March 10, 2014 Frontpage, Uncategorized No Comments

 By PEGGY MOEN    

     I saw the Son of God movie on March 9, after its opening weekend with a second-place box office rank.       Its strongest point is its portrayal of the intrigue and politics leading up to the Passion. The cowardice of Caiaphas in the face of Pilate’s threats and brutality, and then Pilate’s fear of Caesar, are well scripted and well acted. Judas delivers the immortal line “What’s in it for me?” when Caiaphas approaches him to betray Jesus.       Also strong is the movie’s beginning and ending with a monologue by St. John the Evangelist, setting forth salvation history through the Word at the beginning, and the martyrdom of all the apostles except John at the ending.       Some critics faulted the movie for being somewhat episodic in its presentation of the events of Christ’s public ministry. I didn’t find that bothersome, however.       John Mulderig, film reviewer for Catholic News Service, called Son of God an “epochal event” and had this to say about its treatment of the institution of the Eucharist:       “And, though the portrayal of the Last Supper seems somewhat noncommittal as to the meaning of the Eucharist, a rough-and-ready celebration of the sacrament is shown to be the chosen moment for the Lord’s first post-Resurrection appearance to the Twelve.”       Mulderig also said that Catholics “will also appreciate the unqualified acknowledgment of St. Peter…as the leader of the apostles.”       I thought Petrine primacy came through in the portrayal of Peter after the Resurrection, when Mary Magdalen approached him with the news and Peter became the first of the apostles to enter the tomb. This was after Peter had exhibited both conceit and cowardice in his reaction of the arrest of Jesus.       Son of God didn’t show an angel at the tomb, which I missed, and I also would have liked something more about the early years of Jesus, such as the Finding in the Temple.
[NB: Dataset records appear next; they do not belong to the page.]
- Si2CGe [P3m1, trigonal]: RPBE electronic DOS in a window of about ±0.4 eV centered on the Fermi energy 0.228 states/eV per atom
- L10 AgAu: PBE+D3(BJ) electronic DOS in a window of about ±0.4 eV centered on the Fermi energy 0.264 states/eV per atom, direction-averaged ω_p 8.450 eV, in-plane Drude plasma frequency 8.505 eV, bare c-axis plasma frequency ω_p,c 8.339 eV, directionally averaged resistivity–mean free path product 9.259 10⁻¹⁶ Ω m², in-plane ρλ product 8.954 10⁻¹⁶ Ω m²; vs observed: Au0.5Ag0.5 (alloy, Fm-3m): plasma energy = 9.02 eV (film, Drude term of a Drude plus two-critical-point model)
- PtSeTe [Cm, monoclinic], Sb at the Te position (site 1 of 3), 1 in 9: LDA electronic DOS in a window of about ±0.4 eV centered on the Fermi energy 0.341 states/eV per atom
- NbW2MoSe8 [Pmm2, orthorhombic]: r2SCAN electronic DOS in a window of about ±0.4 eV centered on the Fermi energy 0.244 states/eV per atom
- Cu [Fm-3m]: PBE electronic DOS in a window of about ±0.4 eV centered on the Fermi energy 0.285 states/eV per atom
- MnVO4 [Cmmm]: PBE+U electronic DOS in a window of about ±0.4 eV centered on the Fermi energy 0.230 states/eV per atom, spin polarisation in the vicinity of the Fermi level 99.97 %, largest atomic spin magnetic moment 3.225 μB
- CdGe2SiTe5 [P3m1, trigonal], Al at the Cd position, 1 in 4: rev-vdW-DF2 electronic DOS in a window of about ±0.4 eV centered on the Fermi energy 0.478 states/eV per atom
- SnNbS4 [P3m1, trigonal], In at the Nb position, 1 in 4: LDA electronic DOS in a window of about ±0.4 eV centered on the Fermi energy 0.246 states/eV per atom
- silver [C2/m, monoclinic], Pt substitutional, 12.5% Pt: revTPSS electronic DOS in a window of about ±0.4 eV centered on the Fermi energy 0.264 states/eV per atom
- TiHfCN [R3m, rhombohedral], neutral vacant Hf site, 28-atom cell: PBEsol electronic DOS in a window of about ±0.4 eV centered on the Fermi energy 0.196 states/eV per atom
- LiCo6P4 [P-6m2, hexagonal], Te at the P position (9-fold site), 12.5% Te: r2SCAN electronic DOS in a window of about ±0.4 eV centered on the Fermi energy 0.586 states/eV per atom
- chromium disilicide [I4/mmm, tetragonal], Re at the Cr position, 1 in 9: r2SCAN electronic DOS in a window of about ±0.4 eV centered on the Fermi energy 0.124 states/eV per atom
- TiTaAl6 [P4/mmm], neutral Al vacancy (next to 8 Al and 4 Ta), 32-atom cell: TPSS electronic DOS in a window of about ±0.4 eV centered on the Fermi energy 0.433 states/eV per atom
- Sc4Fe3CoRh4 [P2/m, monoclinic]: LDA electronic DOS in a window of about ±0.4 eV centered on the Fermi energy 0.950 states/eV per atom, spin polarisation in the vicinity of the Fermi level -17.24 %, largest atomic spin magnetic moment 2.231 μB
- Hf2ZrNbN4 [Cmmm, orthorhombic]: r2SCAN electronic DOS in a window of about ±0.4 eV centered on the Fermi energy 0.341 states/eV per atom
- rock salt hafnium nitride, Nb at the Hf position, 1 in 27: PBE electronic DOS in a window of about ±0.4 eV centered on the Fermi energy 0.299 states/eV per atom
- RbLi2Au3 [P-3m1]: PBEsol electronic DOS in a window of about ±0.4 eV centered on the Fermi energy 0.255 states/eV per atom
- Fe2PtNi [Cmmm, orthorhombic]: PBE electronic DOS in a window of about ±0.4 eV centered on the Fermi energy 0.765 states/eV per atom, spin polarisation in the vicinity of the Fermi level -46.45 %, largest atomic spin magnetic moment 2.754 μB
- Ti2Al5 [R-3m]: PBE electronic DOS in a window of about ±0.4 eV centered on the Fermi energy 0.662 states/eV per atom
- NbMo3S8 [P-6m2]: PBE+D3(BJ) electronic DOS in a window of about ±0.4 eV centered on the Fermi energy 0.188 states/eV per atom
- Pt2Co3Ni3 [C2/m, monoclinic]: r2SCAN electronic DOS in a window of about ±0.4 eV centered on the Fermi energy 0.896 states/eV per atom, spin polarisation in the vicinity of the Fermi level -68.82 %, largest atomic spin magnetic moment 1.976 μB
- ScS [Immm], Zr substituting for Sc, under -0.75% of biaxial strain in the (110) plane, 12.5% Zr: PBEsol electronic DOS in a window of about ±0.4 eV centered on the Fermi energy 0.505 states/eV per atom
- TiV3Co2Pd2Si4 [Pm, monoclinic]: LDA electronic DOS in a window of about ±0.4 eV centered on the Fermi energy 0.711 states/eV per atom
- hcp Al [P63/mmc]: WC electronic DOS in a window of about ±0.4 eV centered on the Fermi energy 0.407 states/eV per atom
- VPt2Si3 [Pmc2_1, orthorhombic], neutral Pt on the vanadium site, 24-atom cell: r2SCAN electronic DOS in a window of about ±0.4 eV centered on the Fermi energy 0.267 states/eV per atom
- hcp hafnium [P6_3/mmc, hexagonal]: PBE electronic DOS in a window of about ±0.4 eV centered on the Fermi energy 0.824 states/eV per atom
- ZnAg3 [P6_3/mmc, hexagonal], neutral Ag on the Zn site, 24-atom cell: r2SCAN (remark: doubtful) electronic DOS in a window of about ±0.4 eV centered on the Fermi energy 0.249 states/eV per atom
- HfZr4N5 [R-3m, rhombohedral], O at the N position (site 3 of 3), 6.67% O: optB88-vdW electronic DOS in a window of about ±0.4 eV centered on the Fermi energy 0.339 states/eV per atom
- Be3La2As4 [P-6m2, hexagonal]: rSCAN electronic DOS in a window of about ±0.4 eV centered on the Fermi energy 0.176 states/eV per atom
- WMo3N4 [P-3m1, trigonal]: PBE electronic DOS in a window of about ±0.4 eV centered on the Fermi energy 0.413 states/eV per atom
- (010)-oriented MnP-type platinum monogermanide surface, 7.4 Å film: SCAN electronic DOS in a window of about ±0.4 eV centered on the Fermi energy 0.438 states/eV per atom
- ZrTiSi4 [Amm2, orthorhombic], neutral vacant Si site (site 4 of 4), 30-atom cell: revPBE electronic DOS in a window of about ±0.4 eV centered on the Fermi energy 0.298 states/eV per atom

The film moves from the Nativity to the public ministry, with clips of the Child Jesus and His Mother running alongside the film credits at the end.       Actor Diogo Morgado portrays the love and the suffering of the Lord in a way that Pope Francis would admire.       Overall, Son of God, beyond its script, acting, and stunning scenes, has that indefinable something extra that will move and uplift viewers.       A final note is that the scenes of the Passion are graphic and brutal, making the movie unsuitable for underage viewers.